Take a tip from the early Christian strategists and work with the culture. Jesus, like the Queen of England, has two birthdays – a real one and one the public celebrates in December.
Palm Sunday
Yes, the liturgical year is a helpful way to frame time. But when the consumer culture co-opts the Easter egg hunt so it is about competition, over-buying plastic eggs and other doo-dads from Oriental Trading, it’s time for the church to stand for something. Putting on a lonesome high-church chant fest for 20 people on Holy Saturday with the hot dog cooker and singing the Exultet is fine. But the next weekend – Easter 1 – when all the kids, families, DINCs, retirees, singles, and young couples return from a much-deserved break, tell the story again. Save breakfast on the beach reading for the summer by making breakfast on the beach!
Make it live for yourself and it will live for those around you. An interesting side effect of rescheduling is that we don’t have to live with the cognitive dissonance of pretending we don’t know about the resurrection. What an interesting contemplation. We already hold the sad knowledge of Good Friday when we re-enact the Last Supper. What if we also held in our hearts the knowledge of the Resurrection?

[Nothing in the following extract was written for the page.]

[4.798, 0.922, 7.46], [4.766, 2.768, 8.089], [3.212, 5.522, 8.09], [7.944, 2.761, 8.104], [3.206, 0.008, 8.11], [4.738, 2.774, 10.028], [3.274, 5.515, 10.034], [7.889, 2.738, 10.059], [3.231, 0.016, 10.069], [4.877, 0.938, 10.646], [3.114, 3.677, 10.649], [6.296, 3.703, 10.713], [1.648, 0.926, 10.75], [5.326, 0.983, 12.527], [2.729, 3.546, 12.556], [2.392, 0.968, 12.572], [5.861, 3.914, 12.664], [3.881, 5.186, 13.92], [7.22, 2.322, 13.93], [7.51, 5.027, 14.011], [4.206, 2.392, 14.011], [2.551, 0.826, 15.061], [5.718, 3.772, 15.268], [2.568, 3.724, 15.311], [5.724, 1.126, 15.466], [4.16, 5.15, 16.614], [3.968, 2.36, 16.637], [7.308, 5.125, 16.625], [7.492, 2.366, 16.619], [5.729, 3.584, 17.769], [5.734, 0.986, 17.94], [2.54, 0.997, 17.935], [2.548, 3.925, 18.091], [4.133, 2.377, 19.262], [7.146, 5.134, 19.243], [7.326, 2.383, 19.261], [4.316, 5.136, 19.245], [5.732, 0.843, 20.408], [2.545, 3.766, 20.579], [5.73, 3.762, 20.58], [2.542, 1.172, 20.738]]}, "structure_relaxed_in_r2scan": {"lattice_angstrom": [[6.377, 0.0, 0.0], [3.188, 5.523, 0.0], [-2.262, -1.38, 36.608]], "species": ["Ni", "Ni", "Ni", "Ni", "Ga", "Ni", "Ga", "Ga", "Ni", "Ni", "Ga", "Ga", "Ga", "Ga", "N", "N", "N", "N", "Ga", "Ga", "Ga", "Ga", "N", "N", "N", "N", "Ga", "Ga", "Ga", "Ga", "N", "N", "N", "N", "Ga", "Ga", "Ga", "Ga", "N", "N", "N", "N", "Ga", "Ga", "Ga", "Ga", "N", "N", "N", "N", "Ga", "Ga", "Ga", "Ga", "N", "N", "N", "N", "Ga", "Ga", "Ga", "Ga", "N", "N", "N", "N", "Ga", "Ga", "Ga", "Ga", "N", "N", "N", "N", "Ga", "Ga", "Ga", "Ga", "N", "N", "N", "N", "Ga", "Ga", "Ni", "Ga", "Ni", "Ni", "Ni", "Ni", "Ga", "Ni", "Ga", "Ga", "Ni", "Ni", "Ni", "Ni", "Ga", "Ni", "Ga", "Ga", "Ni", "Ni", "Ni", "Ni", "Ga", "Ni", "Ga", "Ga"], "cartesian_positions_angstrom": [[3.14, 1.029, -14.728], [6.563, 3.797, -14.747], [6.418, 0.998, -14.745], [2.984, 3.765, -14.752], [4.773, 5.0, -13.494], [4.782, 2.453, -13.363], [1.567, 2.251, -13.358], [7.977, 5.556, -13.181], [6.532, 3.848, -12.274], [3.034, 3.833, -12.282], [4.785, 2.691, -10.884], [6.363, 0.006, -10.689], [3.205, 0.024, -10.7], [1.592, 2.709, -10.678], [3.211, 3.639, -10.062], [6.356, 3.65, -10.067], [1.592, 0.892, -10.044], [4.789, 0.926, -10.02], [4.784, 0.931, -8.09], [3.197, 3.675, -8.106], [1.593, 0.912, -8.088], [6.368, 3.679, -8.111], [7.97, 2.762, -7.474], [9.564, 5.516, -7.461], [6.378, 5.518, -7.463], [4.784, 2.767, -7.452], [0.002, -0.001, -5.507], [1.596, 2.764, -5.512], [3.192, -0.001, -5.508], [4.786, 2.765, -5.502], [4.785, 0.922, -4.873], [6.382, 3.683, -4.871], [1.597, 0.922, -4.876], [3.189, 3.682, -4.871], [4.783, 0.92, -2.917], [6.377, 3.682, -2.917], [1.594, 0.92, -2.917], [3.188, 3.682, -2.917], [0.0, 0.0, -2.277], [1.594, 2.761, -2.277], [3.188, 0.0, -2.277], [4.783, 2.761, -2.277], [0.0, 0.0, -0.32], [1.594, 2.761, -0.32], [3.188, 0.0, -0.32], [4.783, 2.761, -0.32], [4.783, 0.92, 0.32], [6.377, 3.682, 0.32], [1.594, 0.92, 0.32], [3.188, 3.682, 0.32], [4.783, 0.92, 2.277], [6.377, 3.682, 2.277], [1.594, 0.92, 2.277], [3.188, 3.682, 2.277], [0.0, 0.0, 2.917], [1.594, 2.761, 2.917], [3.188, 0.0, 2.917], [4.783, 2.761, 2.917], [0.008, -0.002, 4.878], [1.594, 2.761, 4.876], [3.198, 0.001, 4.875], [4.784, 2.761, 4.878], [4.792, 0.919, 5.507], [6.377, 3.684, 5.506], [1.605, 0.92, 5.503], [3.186, 3.679, 5.504], [1.615, 0.916, 7.463], [6.367, 3.686, 7.467], [3.172, 3.672, 7.466], [4.803, 0.915, 7.47], [4.769, 2.76, 8.083], [3.217, 5.513, 8.084], [7.946, 2.753, 8.095], [3.213, 0.003, 8.111], [4.743, 2.762, 10.036], [3.286, 5.502, 10.042], [7.891, 2.726, 10.063], [3.245, 0.008, 10.09], [4.897, 0.932, 10.652], [3.117, 3.664, 10.64], [6.302, 3.693, 10.7], [1.66, 0.918, 10.734], [5.39, 0.997, 12.541], [2.721, 3.518, 12.55], [2.432, 0.95, 12.585], [5.883, 3.912, 12.659], [3.894, 5.144, 13.902], [7.232, 2.355, 13.937], [7.506, 5.044, 13.992], [4.182, 2.376, 14.002], [2.535, 0.818, 15.059], [5.702, 3.774, 15.262], [2.56, 3.734, 15.304], [5.738, 1.131, 15.449], [4.135, 5.167, 16.598], [3.974, 2.356, 16.606], [7.31, 5.134, 16.604], [7.482, 2.393, 16.603], [5.712, 3.6, 17.761], [5.709, 1.004, 17.931], [2.528, 1.019, 17.92], [2.539, 3.931, 18.087], [4.119, 2.386, 19.254], [7.13, 5.146, 19.223], [7.306, 2.395, 19.254], [4.29, 5.17, 19.217], [5.708, 0.857, 20.4], [2.527, 3.771, 20.561], [5.7, 3.813, 20.572], [2.527, 1.161, 20.755]]}}], "notes_on_the_results": {"notes": ["the search could add or remove atoms at the chemical potentials given, as if from a reservoir, and the interface energy includes what that gained; had the two crystals been their only source, with pure elements left over, the same cells would give 1.79 J/m², or less if those elements reacted in turn"]}, "run_times": ["structure search with the learned potential PET-MAD, 3 runs (110 to 224 atoms): 686 to 1,416 s each on 16 vCPUs (AMD EPYC, Intel Xeon).", "r²SCAN relaxation in our DFT code, 3 runs (110 to 224 atoms): 152 to 538 s each on 16 vCPUs (AMD EPYC, Intel Xeon).", "r²SCAN single point in our DFT code (223 atoms): 1,461 s on 16 vCPUs (AMD EPYC).", "r²SCAN single point in our DFT code, 2 runs (110 to 224 atoms): 222 to 330 s each on 16 vCPUs (AMD EPYC)."]}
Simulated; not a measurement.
{"formula": "C10H10N2O8", "space_group": "P-1", "property": "orbital make-up of the electronic states", "method": {"name": "r²SCAN+rVV10, with Löwdin's projections of the states", "program": "our DFT code", "known_error": "In our tests on 61 crystals, our DFT code and VASP agreed within 0.05 eV on a centre and 1 point on a share nine times in ten, but another choice of orbitals often changes a share by 10 to 60% of itself, and typically moves a centre by 0.1 eV, or by 0.3 for an early metal's d and 0.7 for a metal's p."}, "notes": ["Our DFT code projects the states on free atoms' orbitals, made orthogonal by Löwdin's method, and our own script averages over energy, so counts and shares are approximate.", "A shell's centre is the mean energy of the middle 80% of its filled states, over all its element's atoms, and its marks are the means around their 10% and 90% points. Its count includes its share of the bonds, so a formally empty shell has one too.", "Energies are from the valence-band top, and states are counted down to −12 eV. A shell may have gaps between its marks, so its centre is a mean and needn't be a level. Weight in a distant band can pull a mark far out, and the centre too.", "The shares of the highest filled and the lowest empty state are means over any states that are degenerate with them. Those within 0.3 eV can differ, since a flatter band nearby can outweigh that state.", "The rest of the states lies in shells that aren't named, such as most elements' outer s, or in no orbital, as between the atoms.", "The remaining notes are on the crystal's structure and ground state.", "In a crystal of molecules, the gap in r²SCAN+rVV10 was typically 35 to 45% narrower than by G₀W₀ in our tests."], "caution": "Some of these results are doubtful; see the notes after them.", "values": {"filled_shells": {"C 2p": {"electrons_per_atom": 2.3, "centre_eV": -5.3, "lower_mark_eV": -9.4, "upper_mark_eV": -1.4}, "H 1s": {"electrons_per_atom": 0.4, "centre_eV": -7.03, "lower_mark_eV": -10.1, "upper_mark_eV": -3.7}, "O 2p": {"electrons_per_atom": 4.7, "centre_eV": -3.93, "lower_mark_eV": -8.1, "upper_mark_eV": -1.1}, "N 2p": {"electrons_per_atom": 3.3, "centre_eV": -4.97, "lower_mark_eV": -9.8, "upper_mark_eV": -0.4}}, "shares_within_0.3_eV_of_the_valence_band_top_percent": {"N 2p": 42, "O 2p": 36, "C 2p": 21, "the rest": 1}, "shares_within_0.3_eV_of_the_conduction_band_bottom_percent": {"C 2p": 68, "N 2p": 14, "O 2p": 13, "the rest": 4}, "shares_of_the_highest_filled_state_percent": {"N 2p": 43, "O 2p": 36, "C 2p": 20, "the rest": 1}, "shares_of_the_lowest_empty_state_percent": {"C 2p": 69, "O 2p": 14, "N 2p": 12, "the rest": 5}}, "structure": {"cell": {"a": 6.203, "b": 9.399, "c": 9.627, "alpha": 82.76, "beta": 87.32, "gamma": 71.97}, "sites": [["C", "2i", 0.0298, 0.2526, 0.485], ["C", "2i", 0.0483, 0.7359, 0.7994], ["C", "2i", 0.0749, 0.7322, 0.9538], ["C", "2i", 0.0821, 0.2457, 0.6318], ["C", "2i", 0.0972, 0.3358, 0.2419], ["C", "2i", 0.1233, 0.8149, 0.5579], ["C", "2i", 0.1373, 0.3297, 0.3843], ["C", "2i", 0.1634, 0.8089, 0.6993], ["C", "2i", 0.2925, 0.3996, 0.4316], ["C", "2i", 0.3296, 0.8755, 0.7501], ["H", "2i", 0.0474, 0.1607, 0.8907], ["H", "2i", 0.1819, 0.395, 0.1653], ["H", "2i", 0.2106, 0.872, 0.481], ["H", "2i", 0.2326, 0.8896, 0.2409], ["H", "2i", 0.2693, 0.3232, 0.7629], ["H", "2i", 0.3051, 0.9943, 0.1227], ["H", "2i", 0.3126, 0.4538, 0.9457], ["H", "2i", 0.4933, 0.5202, 0.3757], ["H", "2i", 0.4737, 0.2884, 0.956], ["H", "2i", 0.5278, 0.9907, 0.6986], ["O", "2i", 0.001, 0.1749, 0.7291], ["O", "2i", 0.06, 0.1476, 0.9964], ["O", "2i", 0.1972, 0.6228, 0.0247], ["O", "2i", 0.3336, 0.355, 0.9153], ["O", "2i", 0.3567, 0.9299, 0.2093], ["O", "2i", 0.3704, 0.865, 0.8746], ["O", "2i", 0.3914, 0.4708, 0.3347], ["O", "2i", 0.4289, 0.9429, 0.6504], ["N", "2i", 0.2269, 0.3191, 0.6595], ["N", "2i", 0.3346, 0.3938, 0.5639]], "relaxed_in": "r²SCAN+rVV10", "starting_structure": "a measured one from the Crystallography Open Database"}, "ground_state": {"method": "r²SCAN+rVV10", "program": "our DFT code", "energy_above_hull_meV_per_atom": 169, "magnetic_order": "none"}, "notes_on_the_results": {"notes": ["What a shell has below the lowest energy that is counted, as in the 2s bands of N, O and F, is left out, so its count can be short. That limit may run through a band here, so the marks and centres of H 1s may depend on it."]}, "run_times": {"this_property": ["Our DFT code, r²SCAN+rVV10 single point with density of states (60 atoms, 45 k-points, 420-point k-mesh for the density of states): 3.5 min on 16 vCPUs (Intel Xeon)."]}}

There is a tale that the founder of Hasidic Judaism, when faced with a problem, would go to a sacred place in the woods, ritualistically light a fire, and say a particular prayer. The rabbi would then gain insight. His successor knew the place in the wood and the prayer, but did not know how to light the fire. He also, would come to a new understanding. With each succeeding generation, a bit of the ritual would be lost. When Rabbi Israel of Rishin was confronted with a problem, he stayed at home. “The fire we can no longer light, the prayer we no longer know, nor do we remember the place. All we can do is tell the tale. And that is sufficient.”
Let us go on telling the tale, and to paraphrase St. Francis, sometimes use words.